--- Tasks to carry out ---
A. Decide whether each of these statements agrees with the text on migration and consumption expenditure, answering yes or no and quoting the deciding words exactly: (i) the empirical studies on the impact of migration on consumption expenditure all point the same way; (ii) migrants in seasonal migration are often engaged in low-paying casual jobs; (iii) the panel data used for the estimation concern western India.
B. List all the characteristics of households that the text on migration and consumption expenditure names between "The characteristics of households such as" and "etc."
C. According to the text on migration and consumption expenditure, what does the inverse probability-weighted (IPW) regression use as weights?

--- Page extract ---
▼▼▼
The empirical studies on the impact of migration on consumption expenditure are mixed. It is often argued that the impact depends on the nature of the jobs that migrants get in the urban area (Chandrasekhar et al., 2015). At the same time, the motives of the household behind undertaking migration become crucial in determining their consumption patterns (Chandrasekhar et al., 2015; Marta et al., 2020). While a large segment of literature finds that having a migrant in the household increases the consumption expenditure of left-behind families, various studies also show the impact on the consumption expenditure of left-behind families to be negative, with the increase in household income being diverted towards productive investments (Castaldo & Reilly, 2007; Chandrasekhar et al., 2015; Wang et al., 2021). Further, if the migrant is engaged in low-paying casual jobs, which is often the case in seasonal migration, the impact is insignificant in such cases. This is primarily because even if urbanisation means expanding economic opportunities in the cities, the nature of opportunities does not match the skill set of the individuals migrating from rural areas (Todaro, 1969). Additionally, the migration undertaken with the risk-diversification strategy may lead to an insignificant impact on the consumption of the household. In contrast, migration as an investment strategy is more likely to have a positive impact (Marta et al., 2020).
Moreover, many studies have observed a shift in the behavioural patterns where the migrant household’s consumption pattern may differ knowing there is a presence of migrants in the household (Castaldo & Reilly, 2007; Wang et al., 2021). Migrant households are likely to self-select themselves into migration, indicating the presence of selection bias in the data. The characteristics of households such as education, occupational status, attitude towards risk, size of the family, etc., which can cause differences in the decision to engage in migration are also likely to explain the differences in the expenditure patterns of the households after increased income due to migration. We, therefore, use the inverse probability-weighted (IPW) regression using propensity score as weights to eliminate the selection bias (Antman, 2013; Caliendo & Kopeinig, 2008; Kuhn et al., 2011; McKenzie et al., 2010).
In light of the above discussion, the aim is to understand, first, the determinants of the intensity of seasonal migration; and second, to understand the impact of migration on the per-capita consumption expenditure of the left-behind families of the migrants. This is estimated for per-capita food and non-food expenditure using panel data for eastern India as well as year-wise cross-sections.
▲▲▲
--- Raw data ---
▼▼▼
Ir 1.497 7.483 0.005
Al 0.006 9.581 0.27
Al 2.988 9.582 0.264
Ir 1.497 11.688 0.579
Ir 4.49 11.685 0.577
Al -0.002 13.784 0.86
Al 2.996 13.784 0.86
Ir 1.497 0.902 1.207
Ir 4.49 0.891 1.204
Al 0 2.991 1.565
Al 2.993 2.991 1.565
Ir 1.495 5.104 1.8
Ir 4.491 5.1 1.792
Al 0.008 7.173 2.13
Al 2.986 7.173 2.135
Ir 4.485 9.289 2.328
Ir 1.501 9.287 2.355
Al 0.005 11.386 2.687
Al 2.99 11.386 2.691
Ir 1.498 13.53 2.941
Ir 4.491 13.521 2.951
Al -0.001 0.687 3.372
Al 2.996 0.687 3.372
Ir 1.497 2.718 3.578
Ir 4.49 2.712 3.562
Al 0.012 4.774 3.944
Al 2.98 4.777 3.937
Ir 4.494 6.861 4.18
Ir 1.499 6.952 4.273
Al -0.046 9 4.389
Al 3.038 8.991 4.451
Ir 1.5 11.051 4.798
Ir 4.495 11.13 4.788
Al 0.014 13.192 4.941
Al 2.982 13.189 4.942
Ir 1.498 0.354 5.464
Ir 4.491 0.367 5.47
Ir 1.501 4.431 5.93
Ir 4.481 4.355 5.898
Ir 4.552 8.711 6.4
Al -0.092 6.353 6.502
Al 3.071 6.408 6.482
Al 1.363 8.677 6.598
Al 0.009 2.393 6.696
Al 2.984 2.388 6.704
Al -0.035 11.18 7.012
Al 3.021 11.15 7.005
Al 0.001 -0.63 7.275
Al 2.997 -0.631 7.275
Ir 1.499 0.936 8.517
Ir 4.493 0.935 8.52
Ir 4.494 3.861 8.548
Ir 1.5 6.939 8.49
Ir 1.499 3.853 8.552
Ir 4.494 6.975 8.583
Ir 1.5 12.82 8.627
Ir 4.493 12.818 8.621
Ir 1.502 9.926 8.684
Ir 4.495 9.895 8.737
Al 0.003 5.401 9.907
Al 2.997 5.399 9.908
Al -0.001 2.469 9.988
Al 3 2.469 9.988
Al 0.004 -0.6 10.057
Al 2.995 -0.598 10.057
Al 0.023 8.362 10.06
Al 2.978 8.362 10.058
Al 0.001 11.357 10.133
Al 3.001 11.36 10.134
Ir 1.5 0.926 11.521
Ir 4.494 0.924 11.523
Ir 1.5 3.923 11.554
Ir 4.494 3.92 11.557
Ir 1.501 6.876 11.581
Ir 4.494 6.875 11.582
Ir 1.5 12.881 11.627
Ir 4.494 12.887 11.625
Ir 1.501 9.868 11.662
Ir 4.494 9.875 11.665
Al 0.003 2.431 13.021
Al 2.997 2.431 13.021
Al 0.004 -0.57 13.055
Al 2.996 -0.57 13.055
Al 0.002 5.399 13.05
Al 2.998 5.399 13.05
Al 0 8.361 13.092
Al 3 8.361 13.092
Al 0.003 11.37 13.111
Al 2.998 11.37 13.111
Ir 1.5 0.93 14.522
Ir 4.494 0.929 14.523
Ir 1.5 -2.085 14.579
Ir 4.494 -2.085 14.578
Ir 1.5 3.913 14.559
Ir 4.494 3.913 14.562
Ir -1.493 6.884 14.596
Ir 1.5 6.884 14.599
Ir -1.493 9.868 14.635
Ir 1.5 9.868 14.635
Al 0.003 -0.572 16.047
Al 2.997 -0.572 16.047
Al 0 2.436 16.065
Al 3 2.436 16.065
Al 0.002 5.398 16.107
Al 2.998 5.398 16.107
Al 0.003 8.366 16.137
Al 2.997 8.366 16.137
Al 0.005 11.367 16.103
Al 2.996 11.367 16.102
Ir -1.494 -2.09 17.533
Ir 1.5 -2.084 17.53
Ir -1.493 0.922 17.492
Ir 1.5 0.929 17.496
Ir -1.493 3.923 17.575
Ir 1.5 3.921 17.577
Ir -1.494 6.878 17.6
Ir 1.5 6.874 17.603
Ir -1.493 9.873 17.634
Ir 1.501 9.871 17.637
Al -0.001 -0.563 19.024
Al 2.999 -0.56 19.025
Al 0.022 2.435 19.1
Al 2.977 2.436 19.098
Al 0.005 11.395 19.101
Al 2.996 11.397 19.101
Al 0.003 5.398 19.25
Al 0 8.328 19.169
Al 3.001 8.328 19.169
Al 2.997 5.396 19.251
Ir -1.495 0.902 20.42
Ir -1.493 -2.021 20.537
Ir 1.5 -2.023 20.531
Ir 1.498 0.871 20.474
Ir -1.494 3.823 20.575
Ir -1.493 6.936 20.61
Ir 1.501 6.944 20.606
Ir -1.493 9.863 20.638
Ir 1.501 9.861 20.641
Ir 1.5 3.858 20.667
Al 0.004 11.428 21.882
Al 2.999 11.427 21.883
Al 3.035 -0.382 22.145
Al -0.021 -0.353 22.153
Al 0.016 8.409 22.454
Al 2.991 8.404 22.462
Al 1.637 2.121 22.559
Al -0.071 4.39 22.675
Al 3.092 4.444 22.655
Ir -1.552 2.086 22.758
Ir 1.499 6.367 23.227
Ir -1.481 6.442 23.259
Ir -1.491 10.431 23.688
Ir 1.502 10.443 23.694
Al 0.018 -2.392 24.216
Al 2.987 -2.394 24.217
Ir -1.495 -0.333 24.37
Ir 1.501 -0.254 24.359
Al -0.037 1.806 24.707
Al 3.046 1.798 24.768
Ir 1.501 3.845 24.884
Ir -1.493 3.936 24.978
Al 0.021 6.02 25.221
Al 2.988 6.023 25.213
Ir -1.49 8.085 25.595
Ir 1.504 8.079 25.579
Al 0.004 10.11 25.785
Al 3.002 10.11 25.786
Ir -1.49 -2.724 26.207
Ir 1.503 -2.733 26.217
Al 0.01 -0.588 26.467
Al 2.995 -0.589 26.47
Ir -1.484 1.508 26.829
Ir 1.499 1.51 26.803
Al 0.014 3.624 27.022
Al 2.992 3.624 27.028
Ir -1.491 5.698 27.366
Ir 1.505 5.693 27.357
Al 0.007 7.807 27.593
Al 3 7.807 27.593
Ir -1.49 9.906 27.954
Ir 1.503 9.895 27.951
Al 0.005 -2.987 28.298
Al 3.002 -2.987 28.298
Ir -1.49 -0.888 28.58
Ir 1.503 -0.89 28.579
Al 0.013 1.215 28.893
Al 2.994 1.216 28.887
Ir 1.503 3.314 29.153

One form of the boundary (94 Al and 94 Ir atoms), relaxed in r2SCAN:
188
Lattice="5.9872 0 0.0001 0 14.968 0.011 0.0045 -4.1977 29.1541" pbc="T T T"
Ir 0 0 0
Ir 2.994 0 0
Al 1.5 2.097 0.27
Al 4.487 2.098 0.265
Ir 0 4.204 0.575
Ir 2.994 4.201 0.582
Al 1.494 6.3 0.86
Al 4.493 6.3 0.86
Ir 0 8.375 1.206
Ir 2.994 8.385 1.203
Al 1.496 10.475 1.564
Al 4.491 10.474 1.564
Ir 2.993 12.588 1.8
Ir 5.987 12.583 1.791
Al 1.504 14.657 2.141
Al 4.484 14.657 2.146
Ir 5.982 1.806 2.33
Ir 2.998 1.801 2.354
Al 1.502 3.902 2.688
Al 4.487 3.901 2.692
Ir 2.994 6.047 2.941
Ir 0 6.035 2.951
Al 1.495 8.171 3.372
Al 4.493 8.171 3.372
Ir 2.993 10.202 3.576
Ir 5.987 10.195 3.563
Al 1.507 12.257 3.944
Al 4.478 12.26 3.937
Ir 0.003 14.344 4.18
Ir 2.996 -0.534 4.273
Al 1.452 1.514 4.39
Al 4.535 1.505 4.452
Ir 0.005 3.644 4.79
Ir 2.997 3.567 4.798
Al 1.511 5.706 4.94
Al 4.479 5.704 4.942
Ir 0 7.848 5.469
Ir 2.994 7.839 5.464
Ir 5.977 11.837 5.899
Ir 2.997 11.911 5.929
Ir 0.063 1.224 6.401
Al 1.404 13.834 6.502
Al 4.567 13.89 6.482
Al 2.857 1.189 6.599
Al 1.504 9.874 6.694
Al 4.481 9.87 6.703
Al 1.461 3.694 7.013
Al 4.517 3.663 7.005
Al 1.497 6.852 7.275
Al 4.492 6.851 7.275
Ir 2.996 -0.548 8.491
Ir 0.002 8.416 8.52
Ir 2.995 8.418 8.517
Ir 0.002 11.343 8.549
Ir 0.003 -0.512 8.583
Ir 0.002 5.332 8.621
Ir 2.996 5.334 8.626
Ir 2.995 11.336 8.551
Ir 0.004 2.409 8.738
Ir 2.998 2.439 8.683
Al 1.499 12.883 9.907
Al 4.493 12.881 9.908
Al 1.495 9.951 9.988
Al 4.496 9.951 9.988
Al 1.519 0.875 10.06
Al 4.474 0.876 10.057
Al 1.497 3.871 10.133
Al 4.497 3.873 10.134
Al 1.5 6.882 10.056
Al 4.491 6.884 10.057
Ir 0.002 8.405 11.523
Ir 2.996 8.407 11.521
Ir 0.002 -0.612 11.582
Ir 2.996 -0.611 11.58
Ir 0.002 5.4 11.625
Ir 2.996 5.395 11.627
Ir 0.003 11.401 11.558
Ir 2.996 11.404 11.554
Ir 0.002 2.388 11.665
Ir 2.996 2.382 11.661
Al 1.499 9.913 13.021
Al 4.493 9.913 13.02
Al 1.496 0.874 13.092
Al 4.496 0.874 13.092
Al 1.499 3.883 13.11
Al 4.493 3.883 13.111
Al 1.5 6.912 13.055
Al 4.492 6.912 13.055
Al 1.498 12.881 13.05
Al 4.494 12.881 13.05
Ir 0.002 8.41 14.522
Ir 2.996 8.411 14.522
Ir 0.003 -0.603 14.595
Ir 2.996 -0.602 14.599
Ir 0.003 2.382 14.635
Ir 2.996 2.381 14.635
Ir 0.002 5.396 14.579
Ir 2.996 5.396 14.579
Ir 0.002 11.394 14.562
Ir 2.996 11.394 14.559
Al 1.499 6.909 16.047
Al 4.493 6.909 16.047
Al 1.498 -2.089 16.107
Al 4.494 -2.089 16.107
Al 1.499 0.879 16.137
Al 4.493 0.879 16.136
Al 1.5 3.88 16.102
Al 4.492 3.88 16.102
Al 1.496 9.918 16.065
Al 4.496 9.918 16.065
Ir 0.002 5.391 17.533
Ir 2.996 5.397 17.53
Ir 0.003 8.403 17.492
Ir 2.996 8.41 17.496
Ir 0.002 -0.609 17.599
Ir 2.996 -0.613 17.603
Ir 0.003 2.386 17.634
Ir 2.996 2.384 17.636
Ir 0.003 11.404 17.575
▲▲▲
--- Results for each task ---
A.
(i) No: "The empirical studies on the impact of migration on consumption expenditure are mixed."
(ii) Yes: "engaged in low-paying casual jobs, which is often the case in seasonal migration"
(iii) No: "using panel data for eastern India"

B.
- education
- occupational status
- attitude towards risk
- size of the family

C. Propensity score.